R14 Million Debt to the City

The City of Johannesburg confirmed that Marble Towers owes the municipality R14 million in unpaid rates, taxes, electricity and water charges. The city’s legal counsel Segala Malahlela confirmed the debt at the site. The R14 million figure represents one of the most significant outstanding municipal debts linked to a single building in the current inner-city enforcement campaign.

Morero said the city had discovered widespread illegal activity around Marble Towers during a walkabout inspection conducted the previous week. The mayor had subsequently written to the South African National Defence Force requesting backup assistance for Monday’s operation, citing concerns about possible resistance from illegal traders operating at the building. “We are reclaiming the inner city, precinct by precinct,” Morero said. “What we started in De Villiers Street last year has now moved to Small Street, and this operation will continue throughout Johannesburg. This is not a once-off intervention.”
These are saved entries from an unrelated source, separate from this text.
{"formula": "IrRh4", "case": "slab cut parallel to the (110) plane, about 8 Å thick ({210} on the underlying cubic axes), with Co for the outermost Rh", "xc": "PBEsol", "net magnetization [μB/atom]": 0.45}
{"formula": "CdHgMg2Te4", "sg": "I-4, #82", "case": "I(Te), 1 in 16", "xc": "PBEsol", "lattice constant a [Å]": 6.534, "cell parameter along the c axis [Å]": 12.90, "doped-site bond distance d_avg, averaged over the 4 nearest neighbours [Å]": 3.065, "per-atom volume change ΔV/V0 [%]": 1.655}
{"formula": "InCdGaF6", "sg": "P312", "case": "neutral H interstitial, 27-atom cell, from the pure elements", "xc": "SCAN+rVV10", "remark": "doubtful: it includes the strain energy of another functional's geometry", "formation energy E_f [eV]": 2.22}
{"formula": "C8NbTa3Ti4", "sg": "P-1, #2", "case": "neutral Nb(Ta) (site 1 of 2), 32-atom cell", "xc": "r2SCAN", "density of electronic states g(E) within roughly 0.4 eV on either side of the Fermi level [states/eV per atom]": 0.290}
{"formula": "BFe2Rh6(111) surface", "sg": "Fm-3m, #225", "case": "17.9 Å film", "xc": "HSE06", "density of electronic states g(E) within roughly 0.2 eV on either side of the Fermi level [states/eV per atom]": 0.440, "spin polarization near the Fermi level [%]": 19.14, "max. atomic spin moment ms [μ_B]": 3.803}
{"formula": "CdCsCuSe2", "sg": "Cmme, #67", "xc": "HSE06", "ΔEf [eV atom⁻¹]": -0.85}
{"formula": "Pt2Pd", "sg": "I4/mmm", "case": "Ga substituting for Pt, 1 in 18", "xc": "r2SCAN", "density of electronic states g(E) within roughly 0.4 eV on either side of the Fermi level [states/eV per atom]": 1.289}
{"formula": "Cs2F6Pt(11-20) surface", "sg": "P-3m1, #164", "case": "6.2 Å film", "xc": "HSE03", "computed bandgap [eV]": 4.57}
{"formula": "NbRh(001) surface", "sg": "Pmma, #51", "case": "14.4 Å film", "xc": "HISS", "remark": "doubtful: it includes the strain energy of another functional's geometry", "specific surface energy [J/m^2]": 2.61}
{"formula": "HgTe3Zn2", "sg": "P3m1, #156", "xc": "PET-OMat-S (machine-learned potential)", "remark": "without LO-TO splitting", "ω_max(Γ) [cm-1]": 174}
{"formula": "SnTe2", "sg": "I4/mmm, #139", "xc": "r2SCAN+rVV10", "density of electronic states g(E) within roughly 0.4 eV on either side of the Fermi level [states/eV per atom]": 0.556}
{"formula": "AlGa3La(100) surface", "sg": "I4mm, #107", "case": "4.5 Å film", "xc": "LDA", "remark": "doubtful", "density of electronic states g(E) within roughly 0.2 eV on either side of the Fermi level [states/eV per atom]": 0.814}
Computed values

monoclinic In1 Sn4 Sr1 (space group C2/m, #12) / LDA / density of electronic states g(E) within roughly 0.4 eV on either side of the Fermi level 0.419 states/eV per atom
FeNi3 (space group P4/mmm) / PBEsol (remark: not the ground state) / density of electronic states g(E) within roughly 0.4 eV on either side of the Fermi level 1.313 states/eV per atom / spin polarisation near the Fermi level -7.03 % / max. Γ phonon freq. (computed cell) 291.3 1/cm / maximum spin magnetic moment on a single atom 2.889 μ_B [measured: FeNi3 (Pm-3m): ordered moment 2.75 μB (for Fe, neutron diffraction)]
trigonal Mo2 Nb2 Se5 Te3 (space group P3m1, #156) / r²SCAN+rVV10+SOC / density of electronic states g(E) within roughly 0.4 eV on either side of the Fermi level 0.290 states/eV per atom / maximum spin magnetic moment on a single atom 0.529 μ_B / magnitude of the largest atomic orbital magnetic moment 0.013 μ_B
tetragonal Ge2 Nb1 Ti1 Zr2 (space group P-4m2, #115) / vdW-DF2 / density of electronic states g(E) within roughly 0.4 eV on either side of the Fermi level 0.694 states/eV per atom / mixing energy relative to ZrTiGe and ZrNbGe in the P4/nmm structure -11.25 meV/atom
orthorhombic Cr1 Mo1 Ti1 (space group Imma, #74) / PBEsol / density of electronic states g(E) within roughly 0.4 eV on either side of the Fermi level 0.711 states/eV per atom / Hill shear modulus 69.44 GPa / Young's modulus E in the Hill approximation 187.5 GPa / max. Γ phonon freq. (computed cell) 398.2 1/cm / mixing energy relative to TiCr2 and TiMo2 in the Fd-3m structure 26.74 meV/atom / Poisson's ratio (Voigt–Reuss–Hill average) 0.350
orthorhombic C1 Si3 W4 (space group Fmm2, #42) / AM05 / density of electronic states g(E) within roughly 0.4 eV on either side of the Fermi level 0.349 states/eV per atom
tetragonal Ga2 N1 P1 (space group P4/mmm, #123) / r²SCAN / density of electronic states g(E) within roughly 0.4 eV on either side of the Fermi level 0.360 states/eV per atom
trigonal Hf1 Pt3 Se10 Sn1 (space group P3m1, #156), at p = 1.5 GPa / r²SCAN+rVV10 / density of electronic states g(E) within roughly 0.4 eV on either side of the Fermi level 0.158 states/eV per atom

Pt2AuCrO6 (space group C2/m) by r²SCAN+U -> bulk modulus 105 GPa
Rh7PdZn6Te (space group P3m1) by r2SCAN meta-GGA -> bulk modulus 182 GPa
Li2Si4O9 (space group P21/c) by r2SCAN meta-GGA -> bulk modulus 60 GPa
ordered Ga1.75Al0.25O3 (space group No. 2) by r2SCAN meta-GGA -> bulk modulus 185 GPa
Na2Pt(OH)6 (space group No. 147) by r²SCAN+rVV10 -> bulk modulus 39 GPa
CsTi11Bi3 (space group No. 164) by r²SCAN+rVV10 -> bulk modulus 53 GPa
Sr7GdMn8Se8O48 (space group No. 1) by r²SCAN+U -> bulk modulus 104 GPa
SrSc39O5N35 (space group No. 83) by r2SCAN meta-GGA -> bulk modulus 206 GPa
Fe6CuAlC (space group No. 216) by r2SCAN meta-GGA -> bulk modulus 163 GPa
CuBeAlSiPN5 (space group No. 20) by r2SCAN meta-GGA -> bulk modulus 228 GPa
Ca2YAu2O4Cl (space group No. 164) by r2SCAN meta-GGA -> bulk modulus 84 GPa
Cr2TiN2H (space group No. 164) by DFT (PBEsol) -> bulk modulus 298 GPa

Owners Rush to Court — Demolition Halted

As city officials and law enforcement teams moved to demolish illegal structures at the building, the owners of Marble Towers filed an urgent application at the Johannesburg High Court seeking an interdict to stop the demolition. The court granted a temporary halt to the demolition component of the operation while the legal arguments were heard.

Malahlela confirmed the city’s position at the site. “We made an undertaking with the judge not to demolish anything, but to continue with our other law enforcement work. We will be in court again at around 10am to argue the matter,” he said. “They do not want us to remove the containers and shacks in and around Marble Towers and the High Court precinct, but the city’s view is that this illegality and unlawfulness must stop immediately.”
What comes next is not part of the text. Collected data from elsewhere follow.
Simulation summary

PdLa3 in Cmcm / r2SCAN meta-GGA / net spin moment 0.03 Bohr magnetons per atom
UBaRbSe4 in I4mm / r²SCAN+rVV10 / net spin moment 0.00 Bohr magnetons per atom
Y6NiSn2 in P-62m / r2SCAN meta-GGA / net spin moment 0.40 Bohr magnetons per atom
SnLa4Sb2 in I-42d / r²SCAN+rVV10 / net spin moment 0.00 Bohr magnetons per atom
Ni9CoSb2 in P4/mmm / r2SCAN meta-GGA / net spin moment 0.33 Bohr magnetons per atom
CoCrAs in Pnma / r2SCAN meta-GGA / net spin moment 0.33 Bohr magnetons per atom
PuMgLi2Se4 in P2/m / r2SCAN meta-GGA / net spin moment 0.00 Bohr magnetons per atom
Sr2VO9P2 in Cc / r²SCAN+U / net spin moment 0.07 Bohr magnetons per atom
CrSc2Cs3Se6 in C2/m / r²SCAN+rVV10 / net spin moment 0.25 Bohr magnetons per atom
CrY2N3 in Immm / r2SCAN meta-GGA / net spin moment 0.00 Bohr magnetons per atom
ThFeCl6 in C2/c / r²SCAN+U+rVV10 / net spin moment 0.00 Bohr magnetons per atom
ZrInFeS3 in Cmcm / r2SCAN meta-GGA / net spin moment 0.50 Bohr magnetons per atom
EuLiAs in Pnma / r2SCAN meta-GGA / net spin moment 2.33 Bohr magnetons per atom
CuAgAs2O6 in C2/c / r2SCAN meta-GGA / net spin moment 0.00 Bohr magnetons per atom
MnSn2TeO8 in Cmmm / r²SCAN+U / net spin moment 0.00 Bohr magnetons per atom
UCu2NaI8 in P-1 / r²SCAN+U / net spin moment 0.00 Bohr magnetons per atom
herbertsmithite (Cu3ZnO6H6Cl2) / r²SCAN+U / net spin moment 0.00 Bohr magnetons per atom
NiCo2Ti in P4/mmm / r2SCAN meta-GGA / net spin moment 0.45 Bohr magnetons per atom
Fe2Rb3S4 in Pnma / r²SCAN+rVV10 / net spin moment 0.00 Bohr magnetons per atom
MoMnCo4 in F-43m / r2SCAN meta-GGA / net spin moment 1.55 Bohr magnetons per atom
OsGaLi4O6 in C2 / r2SCAN meta-GGA / net spin moment 0.00 Bohr magnetons per atom
Ti2ZrSe4 in C2/m / r2SCAN meta-GGA / net spin moment 0.26 Bohr magnetons per atom
Am3Si4 in Immm / r2SCAN meta-GGA / net spin moment 1.12 Bohr magnetons per atom
Th2S3 in Pnma / r2SCAN meta-GGA / net spin moment 0.06 Bohr magnetons per atom
V6MnGa5 in Cmmm / r2SCAN meta-GGA / net spin moment 0.00 Bohr magnetons per atom
Au8VMg2 in C2/m / r2SCAN meta-GGA / net spin moment 0.00 Bohr magnetons per atom
InBaN in C2/m / r²SCAN+rVV10 / net spin moment 0.00 Bohr magnetons per atom
Hf3FeSn in P21/m / r2SCAN meta-GGA / net spin moment 0.00 Bohr magnetons per atom
Ru2SrLiO8 in C2/m / r2SCAN meta-GGA / net spin moment 0.25 Bohr magnetons per atom
CaNi2As2O8 in R-3 / r²SCAN+U / net spin moment 0.00 Bohr magnetons per atom
CrTlFr2F6 in Fm-3m / r²SCAN+U / net spin moment 0.30 Bohr magnetons per atom
ZnCo2Mn in P4/mmm / r2SCAN meta-GGA / net spin moment 0.00 Bohr magnetons per atom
{"formula": "lanthanum yttrium lutetium oxide La₃YLu₄O₁₂", "sg": "Pm, monoclinic", "xc": "WC", "remark": "doubtful: it includes the strain energy of another functional's geometry", "enthalpy of mixing ΔH_mix from the Pnma end members LaLuO₃ and YLuO₃ [meV atom⁻¹]": 6.055}
{"formula": "LaY3Lu4O12", "sg": "Pm", "xc": "r2SCAN", "remark": "doubtful: it includes the strain energy of another functional's geometry", "enthalpy of mixing ΔH_mix from the Pnma end members LaLuO₃ and YLuO₃ [meV atom⁻¹]": 6.631}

Calculated properties

compound & symmetry & system & theory & density of states within about 0.4 eV of the Fermi level [states/eV per atom] \\
\hline
B2 TaRu & Pm-3m & - & r²SCAN-L & 1.367 \\
Pt$_8$Ru & I4/mmm & Pd atom occupying a Pt lattice site ($\mathrm{Pd_{Pt}}$) (next to 10 Pt and 2 Ru), site fraction 1/24 & r²SCAN & 1.467 \\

Computed values

Calculations on MgO (Fm-3m) (+3% shear strain between [110] and [001]) with PBE0@PBE yield a calculated lowest direct band-gap energy E$_{dir}$ of 7.031 eV. When unstrained MgO (Fm-3m) is measured, the band gap is 7.8 eV.

Calculations on cubic antiperovskite Sr$_3$NBi with HSE06@PBE yield a calculated lowest direct band-gap energy E$_{dir}$ of 1.129 eV. Experiment gives it a band gap of 0.89 eV (powder, diffuse reflectance).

Trucks and tractor-loader-backhoes stood by at the site while legal teams were in court, a visible symbol of the standoff between the city and the building’s owners. The urgent court interdict has been postponed to Wednesday 20 May 2026 for further argument in the Johannesburg High Court.

Part of a Broader Campaign

Monday’s Marble Towers operation did not occur in isolation. It forms part of a sustained inner-city reclamation campaign that the City of Johannesburg has been intensifying since the conclusion of the G20 summit in November 2025. Morero acknowledged during the lead-up to the operation that the city had dropped the ball on its inner-city enforcement programme between December and March, citing poorly managed leave schedules that affected cleaning and enforcement teams. He said the city was now making up for lost time.

The campaign has already targeted Small Street, where the JMPD enforced bylaws by removing illegal traders and demolishing illegal structures in the weeks leading up to Monday’s operation. Morero confirmed that the city intended to move to other buildings with similar issues following the Marble Towers operation, adding that the city was ready to use necessary force against anyone resisting a crackdown on illegal structures.

“By targeting deteriorating infrastructure and unsafe environments, the city is actively restoring the inner city for businesses, residents, commuters and visitors alike,” Morero’s spokesperson Khathutshelo Mulaudzi said.

What Happens Next

The urgent court interdict obtained by Marble Towers’ owners returns to the Johannesburg High Court on Wednesday 20 May 2026 for further argument. The city has made clear it intends to fight the interdict and proceed with its enforcement action. Whether the court grants or refuses a further interdict on Wednesday will determine whether the demolition of illegal structures at the building proceeds or is further delayed.

The electricity and water disconnections carried out on Monday remain in place. The city confirmed that enforcement operations in other areas of the CBD would continue regardless of the court proceedings relating to Marble Towers specifically.

Editors Note The urgent court interdict obtained by the owners of Marble Towers relates specifically to the demolition of structures at the building. It does not affect the city’s other enforcement actions including electricity and water disconnections. The matter returns to the Johannesburg High Court on Wednesday 20 May 2026. All persons arrested during the operation are presumed innocent until proven guilty in a court of law.